Emerging markets are also vulnerable to tighter U.S. monetary policy and the resulting stronger dollar, especially China's heavily-indebted corporate sector. And European corporate bond yields this month hit the highest in two years.
Investors are voting with their feet. According to Bank of America Merrill Lynch, high grade bond funds have posted outflows for five weeks in a row, and high yield funds have posted outflows for 32 consecutive weeks.
"The credit cycle is past its peak, and credit tends to lead equities in signaling a maturing cycle," wrote TS Lombard analysts in a note earlier this month. "The credit cycle is fast maturing."

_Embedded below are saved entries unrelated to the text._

Values estimated by a neural network for materials that may not exist (not calculations)

- Y2V2Ga8Cu (space group Cmcm): ML-r²SCAN predicted band-gap energy 0.00 eV
- Cu(OH)Br (space group P41212), (103) surface, from the bulk band edges: ML-HSE ionization potential (IP) 7.15 eV
- copper tin oxide CuSnO$_{3}$ (space group R$\bar{3}$, no. 148): ML-r²SCAN average linear thermal expansion coefficient at 300 K 6.1 ×10⁻⁶ K⁻¹
- amorphous Hf73Nb15K6Bi6 oxide: ML-r2SCAN+rVV10 (remark: a learned potential made the glass) material density 8.31 g/cc
- SbGa$_{2}$S$_{4}$ (space group P4/nnc, no. 126), sulfur vacancy migration, ion charge: -2, path: the easiest: ML-r2SCAN on a learned potential's paths migration energy ΔE$_{m}$ 1.00 eV
- MgBe$_{2}$N$_{2}$(0001)/Nb$_{2}$O$_{5}$(111) heterojunction: ML-r2SCAN+rVV10 with HSE06 band edges valence-band offset (MgBe$_{2}$N$_{2}$ minus Nb$_{2}$O$_{5}$) 2.43 eV
- HfTi$_{7}$NbGaC$_{6}$ (space group Amm2, no. 38): ML-GGA-PBEsol predicted band-gap energy 0.00 eV
- Sc$_{6}$SiAs$_{2}$Te$_{3}$ (space group C2/m, no. 12), Te–Si exchange defect, charge: 0: ML-r²SCAN site-exchange energy for two neighboring atoms 0.43 eV
- PO (space group P$\bar{3}$m1, no. 164): ML-HSE predicted band-gap energy 1.10 eV
- bcc V, dilute solid solution of cadmium: ML-r²SCAN solution energy referenced to the solute's elemental chemical potential 1.11 eV
- a-S-As-Ga (40 at.% As and 15 at.% Ga, balance S): ML-r2SCAN+D3 (remark: a learned potential made the glass) form. energy -0.23 eV atom⁻¹
- ordered Hg$_{0.5}$Zn$_{0.5}$Te (space group I$\bar{4}$2d, no. 122): ML-r2SCAN+rVV10 (remark: without LO-TO splitting) top zone-centre optical mode 177 cm-1
- Lu$_{7}$Fe$_{6}$B$_{7}$Cl$_{2}$O$_{26}$ (space group P$\bar{1}$, no. 2): ML-r2SCAN+U (remark: without LO-TO splitting) top zone-centre optical mode 1345 cm-1
- Cu$_{2}$CdSiS$_{4}$(110)/ZnTe(110) heterojunction: ML-r2SCAN+rVV10 with HSE06 band edges valence-band offset (Cu$_{2}$CdSiS$_{4}$ minus ZnTe) -0.32 eV
- Ti$_{3}$AlSi$_{4}$Mo$_{2}$Pt$_{9}$ (space group Amm2, no. 38): ML-r2SCAN, from the Fermi surface direction-averaged plasma frequency 2.18 eV
- CuInO$_{2}$(01$\bar{1}$2) with a RuSb$_{2}$(010) overlayer, lattice match 2: ML-r2SCAN+rVV10 (remark: this method failed a lab check) W$_{sep}$ 0.78 J/m²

These are potentially worrying signs at this juncture in the economic and market cycle. The economic expansion is the second longest since World War Two, and Wall Street is only three months away from its longest bull run ever.
As the economic cycle matures, share gains are often achieved by higher debt leverage, which push credit spreads out. This eventually catches up with stocks as the economy grinds to a halt or even shrinks.
As the current U.S. expansion enters its tenth year, company debt is increasing faster than income. At the end of 2007, just as the economy was about to enter recession, non-financial corporate debt was $3.35 trillion, or 23 pct of GDP, according to the St. Louis Fed.
At the end of 2016 that had risen to $5.8 trillion, or 31 percent of GDP, both record highs. The nominal debt pile is now over $6 trillion.
With interest rates floored at zero for years after the 2008 crash, this is no surprise. After all, encouraging households and companies to borrow in order to spend and invest was a central plank of QE.
But leverage is now above long-term averages. At the end of last year, almost all U.S. sectors' leverage ratios were above their 20-year average, the exception being industrials, according to Societe Generale.
"This is a classic late cycle phenomenon, where companies do things that are good for shareholders but not so good for bond holders," said Matt King at Citi in London.
As the economic cycle edges closer to turning, executives are increasingly finding that the only way they can grow their business and maintain share price value is through stock buybacks and merger and acquisition activity.
Buybacks and M&A are generally funded by debt and cash. It puts a solid floor under the stock price, but weakens the company's credit profile.
The tech sector is the exception currently proving the rule. Thanks to Apple, Microsoft, Amazon and others sitting on huge piles of cash, the sector has a negative leverage ratio, that is to say it is net cash positive.